How to organise your travel expenses better
One of the most important disciplines required for work travel is knowing how to manage your expenses. From incidentals such as cups of coffee, to larger costs such as client lunches and transportation - every penny, cent and dine adds up.
The only want to stay on top of your outgoings is to use travel and expense policy best practices.
If you’ve been in the industry for some time, you may be familiar with some of these, otherwise here’s a few insightful tips to note.
Know your Corporate Travel Policy
First thing’s first, it’s important to review your company’s travel policy guidelines. Every business will have their own set of rules and processes which are important to be aware of. This may include preferred suppliers, per diems, or capped costs to consider.
There may also be guidelines around expense due dates and payment timings, useful to know for staying on track.
When the Company Pays
Although it’s standard practice for most companies to have travel and expense policy best practices outlined in a corporate travel policy, not all do. If this is the case, ask colleagues if there’s a process or corporate account for taxis, hotels and transport.
Most companies will have either a travel agent or self-service portal for hotel bookings and flights. Some will have a corporate account for taxi bookings and executive cars.
Booking through these methods means your company picks up the cost and not you. It’s a useful way to reduce the amount of expenses you incur and therefore need to claim.
There might also be a company ‘float’ which is ad-hoc cash for incidentals. This could be for parking tickets or booking a courier or even getting a team lunch. Although you will still need to retain your receipt for the claim, it isn’t at least coming from your pocket.
Some travel and expense policy best practices offer employees a corporate credit card. This can take some of the challenges out of business travel. However, you will still need to submit receipts against your bill, so it’s important to have a system in place.
If you don’t have access to a company account, you may wish to open a separate bank account (or take out a credit card), specifically for work purposes. Just remember to pay the balance in full every month so you don’t incur charges. Some people find this a good way to separate costs and keep track of spending.
Seasoned business travellers will know the benefits of a dedicated travel wallet for expenses. This requires some organisation and due diligence, but is an easy habit to get in to.
Accordingly, all claimable receipts should be saved in your wallet and audited weekly or monthly. You may wish to go even one step further and label them for ease, this will help identify costs when you go to claim against them.

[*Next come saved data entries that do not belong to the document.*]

[r2SCAN meta-GGA] CaZrCu2 (P4/mmm, tetragonal): interband contribution to ε_2 at 3 eV = 8.0, interband contribution to ε_2 at 5 eV = 7.9
[r2SCAN meta-GGA] Ru2CrAl (P4/mmm, tetragonal): absorptive part ε_2 of the interband dielectric function averaged from 800 to 2500 nm = 31
[r²SCAN+rVV10 shifted to the HSE06 gap] C11H16N4O (P-1): direct-transition absorption onset at α = 1 × 10⁴ cm⁻¹ = 4.80 eV, calculated E_onset − E_g = 0.09 eV, direct-transition absorption onset at α = 10 × 10⁴ cm⁻¹ = 4.83 eV, 589 nm absorption coefficient due to k-conserving transitions = 0.00 per μm, η_max of an ideal 0.5 μm thick solar cell (direct transitions only) = 0.0 %
[r2SCAN meta-GGA] ZrPd7Sb2 (I4/mmm): cell volume per atom = 18.0 Å^3/atom
[r2SCAN meta-GGA] CeOsGe3 (I4mm, tetragonal): magnetization M = 0.00 μB/atom
[r²SCAN+rVV10] Pt2Te3 (R-3m, rhombohedral): σ_abs/V for a small spherical nanoparticle in water at λ = 400–700 nm = 16 μm²/μm³, σ_abs/V for a small spherical nanoparticle in water at λ = 700–1350 nm = 3.6 μm²/μm³
[r2SCAN meta-GGA] CaY2PtO6 (P21/c, monoclinic): effective mass of holes at 12° to the bc-plane normal = 1.4 m0, hole effective mass along b = 2.0 m0, hole effective mass m_h* at 12° from [001] = 2.1 m0
[r2SCAN meta-GGA] NbW4Mo5 (P4/mmm): average QTAIM charge of Nb = 0.64 e, average QTAIM charge of W = -0.08 e, average QTAIM charge of Mo = -0.07 e
[r²SCAN+rVV10] CsTmCoS3 (Cmcm, orthorhombic) (remark: 4f levels left out): energy above the hull (EAH) = 0.0 meV per atom, D_calc = 4.94 g/cc, total magnetic moment μ_tot excluding 4f electrons = 0.00 μB per formula unit
[r2SCAN meta-GGA] CaRu2Al2B (P4/mmm, tetragonal): σ_abs/V for a small spherical nanoparticle in water at λ = 400–700 nm = 17 μm²/μm³, σ_abs/V for a small spherical nanoparticle in water at λ = 700–1350 nm = 9.9 μm²/μm³
[r2SCAN meta-GGA] PdAg3Au2 (P6/mmm, hexagonal): unscreened Drude plasma frequency ħω_p = 6.31 eV, lowest principal unscreened plasma frequency = 5.27 eV, plasmonic figure of merit −ε′/ε″ at 633 nm = 0.72, fraction of incident sunlight absorbed by an opaque specimen = 30 %, visible light transmission (VLT) through a 10 nm film = 33 %, hyperbolic bandwidth = 0.00 eV
[r2SCAN meta-GGA] ScZr2Ag6 (R-3m, rhombohedral): 3d-projected electron count per Sc site in the occupied bands = 1.9, centroid of the occupied Sc 3d PDOS (E_F = 0) = -1.58 eV, 4d-projected electron count per Zr site in the occupied bands = 3.2, centroid of the occupied Zr 4d PDOS (E_F = 0) = -1.65 eV, 4d-projected electron count per Ag site in the occupied bands = 9.8, centroid of the occupied Ag 4d PDOS (E_F = 0) = -5.04 eV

the gas-phase reaction [SnBr2]2 → 2 SnBr2 by a collision-limit estimate on CCSD(T)//PBE0-D3(BJ) (remark: not checked against measurements) -> common logarithm of an upper bound on the high-pressure-limit rate constant in s⁻¹ at 200 °C 7.1, common logarithm of an upper bound on the high-pressure-limit rate constant in s⁻¹ at 300 °C 9.1, common logarithm of an upper bound on the high-pressure-limit rate constant in s⁻¹ at 400 °C 10.6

band equals 0.84 eV, its formation energy E_f of the defect with charge -1 for a Fermi level at the top of the valence band equals 4.72 eV, its formation energy E_f of the defect with charge -2 for a Fermi level at the top of the valence band equals 7.79 eV and its formation energy for EF in the middle of the band gap equals 2.05 eV.

Within r²SCAN with HSE06 band edges, Zn on the Mg site in MgO in Fm-3m (in the growth that favours it most, with chemical potentials relative to the elements of 0 eV for Zn and -2.66 eV for Mg) (remark: the defect may not keep this charge in a larger cell; not checked against measurements) is found to have a formation energy E_f of the defect with charge -1 for a Fermi level at the top of the valence band of 7.28 eV.

Interstitial H in rutile GeO2 in P42/mnm (in the growth that favours it most, with chemical potentials relative to the elements of -0.71 eV for H) was studied in r²SCAN with HSE06 band edges (remark: not checked against measurements), where its formation energy E_f of the defect with charge +1 for a Fermi level at the top of the valence band equals -1.48 eV and its formation energy for EF in the middle of the band gap equals 0.40 eV.

Cl on O's site in WO3 in P21/c (on the 4e site with 2 W neighbours at a mean 1.97 Å, in the growth that favours it most, with chemical potentials relative to the elements of -1.2 eV for Cl and -2.3 eV for O) was studied in r²SCAN with HSE06 band edges (remark: not converged with the cell's size; not checked against measurements), where its formation energy E_f of the defect with charge +1 for a Fermi level at the top of the valence band equals -1.63 eV and its formation energy for EF in the middle of the band gap equals -0.08 eV.

Cd on Si's site in diamond cubic Si in Fd-3m (in the growth that favours it most, with chemical potentials relative to the elements of 0 eV for Cd and 0 eV for Si) was studied in r²SCAN with HSE06 band edges (remark: not checked against measurements), where its formation energy E_f of the defect with charge -1 for a Fermi level at the top of the valence band equals 3.23 eV and its formation energy E_f of the defect with charge -2 for a Fermi level at the top of the valence band equals 4.30 eV.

Computed values

When an In atom (bonded to 6 O; 2.56 Å from the defect) at interstitial H (charge -1; as a hydroxyl; nearest metals Zn at 2.2 Å, In at 2.6 Å, Ga at 2.6 Å, In at 2.7 Å and In at 2.8 Å) in amorphous phase of InGaZnO₄ (3 K/ps quench) is calculated with LAK on r2SCAN geometries (remark: such values missed their lab check, which had only other elements; a learned potential made the glass; metals trap two of the electrons, and in HSE06 such forms are almost never as stable as charge +1; includes a lasting rearrangement of the glass), the ¹¹⁵In C_Q is 60 MHz.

ordered Ge<sub>0.5</sub>Si<sub>0.5</sub>O<sub>2</sub> (P1, No. 1), C2 site ordering, fraction of unlike pairs = 25% by PBE+D3 (remark: doubtful: it includes the strain energy of another functional's geometry) => total energy with respect to the P21-ordered phase -18.55 meV per atom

We ran WC on Cu2CoSnSe4 in Fmm2 and found that its net magnetization is 0.00 μB per atom.

We ran LDA on Fe2PtNi in P2/m and found that its net magnetization is 1.57 μB per atom.

When hexagonal LiVNBr in P-6m2, no. 187 (at 6 gigapascals) is calculated with PBE+D3(BJ), the net magnetization is 0.10 μB per atom.

We ran WC on Cd2Re2O7 in Fd-3m and found that its net magnetization is 0.07 μB per atom.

Computed values

hybrid DFT (HSE06) gives CsCl-type barium telluride a calculated widest gap near the Fermi level of 1.478 eV and a calculated gap between filled and empty levels of 1.478 eV.
SevenNet-l3i5 (machine-learned potential) predicts that the (010) surface plane of cadmium zinc sulfide Cd2Zn3S5 in Cm, No. 8 (film thickness 7.8 Å) has a surface energy of 0.37 J/m².
SevenNet-0 (machine-learned potential) gives TaMo5W3 in Imm2 a bulk modulus of 257 GPa.
DFT (r2SCAN) predicts that intermetallic MoRu4Co in P-6m2, No. 187 has a lattice constant a of 2.707 Å, a lattice constant c of 12.75 Å, a density of 11.48 g/cm³, a mean distance to the nearest neighbour of 2.606 Å and a shortest distance between two atoms of 2.559 Å.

Simulation summary

Compound, Space group, Case, Theory, Result
CaNi4O8, #166, -, r²SCAN, elongation of the equilibrium morphology 1; flatness of the equilibrium crystal habit 1.178; weighted surface energy of the Wulff shape 0.97 J/m^2; energy of formation for a particle 5 nanometres in size -1.288 eV/atom
CsPb2I5, #140, -, "r²SCAN+rVV10 (on a learned potential's structures, which DFT didn't relax again where its forces were small, with any size correction from that potential's own relaxations)", migration energy for vacancy-mediated I diffusion along the most favorable pathway 0.41 eV
PbGeS2(110) surface, #26, -, r²SCAN+rVV10, E_vac − E_VBM 4.88 eV
Ba3Sn2O7, #139, start: r²SCAN, GW (G0W0@r²SCAN), theoretical energy gap 4.06 eV
KCd2Sb2, #129, point defect V_Cd^{0}, r²SCAN+rVV10, change in total cell magnetization due to one vacancy 0.00 Bohr magnetons
Fe2Co3Si, #164, -, r²SCAN, density 7.86 g/cm^3; signed distance to the hull of all other phases (positive above) 15 meV/atom; E_coh 5.02 eV/atom; N(E_F) 0.22 per eV per atom
Sc4SiTe3, #13, -, r²SCAN+rVV10, net magnetic moment μ 0.00 Bohr magnetons per atom
Sr2Ca(PO4)2, R-3m, -, HSE06, theoretical E_g^dir 7.58 eV; theoretical E_gap with SO coupling 7.40 eV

formula & space group & case & theory & result \\
\hline
PbGe3Se4 & Pm & - & optB88-vdW & volume per atom 27.0 A^3/atom \\
Ni3CoGe4 & Pm, No. 6 & -1% uniaxial strain along [001] & PBE & density of states within about 0.2 eV of the Fermi energy 0.340 states/eV per atom \\
InYN2 & P4/mmm, No. 123 & - & MACE-MPA-0 (machine-learned potential) & lowest zone-center optical phonon frequency (negative if imaginary) 105.8 cm⁻¹ \\
cadmium germanium phosphide & R3m, No. 160 & -3% biaxial strain in the (0001) plane & PBEsol & strain along the (0001) plane normal 2.164 % \\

Calculated properties

Within ωB97M(2) with measured sublimation enthalpies, the reaction MoCl$_{5}$(g) + 5/4 CH$_{3}$OH(g) → Mo(s) + 5/4 CO(g) + 5 HCl(g) (remark: the same calculation in ωB97M-V missed its lab check) is found to have a reaction enthalpy at 298 K of 0.57 eV.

Another useful travel and expense policy best practice is to find a routine for expenses. Rarely will a company be grateful that you’ve let them pile up, some may even refuse to pay late submissions. One way around this is to dedicate a day every month, perhaps the last Friday in the calendar, to go through receipts for submission. Granted, administration isn’t the most exciting task, but it’s important practice for good business management.
Keep a Mileage Log
If you find yourself driving a lot for work, then a mileage log will help you maintain a record for claiming back fuel and possibly wear and tear. Use your smartphone to take a snapshot of your mileage at the start and end of each trip. When it comes to claiming back, use a mileage calculator such as the AA (or your company’s preferred source) to calculate costs.
Use your PA
If you’re in the privileged position of having a personal assistant, they may be able to take on general administrative tasks. One of these include managing personal expenses. They should also know their way around the company travel and expense policy best practices, allowing them submit claims on your behalf.
…Or Use Software
There’s an App for everything these days, business expenses included. Indeed, the digitalisation of expenses is the future.
Predominantly used for accounting, Quickbooks is one of the more popular systems, which your company may already have access to. If not, there’s a monthly fee starting from £6 a month.
Mint is another great resource, which can also be downloaded as an App. This free money management tool can also keep an eye on spending habits especially expenses.
There’s many other apps and software that also allow you to take photos of receipts for instant digital submission. If you’re time-poor, it’s a great tool to invest in and all you need is a smartphone.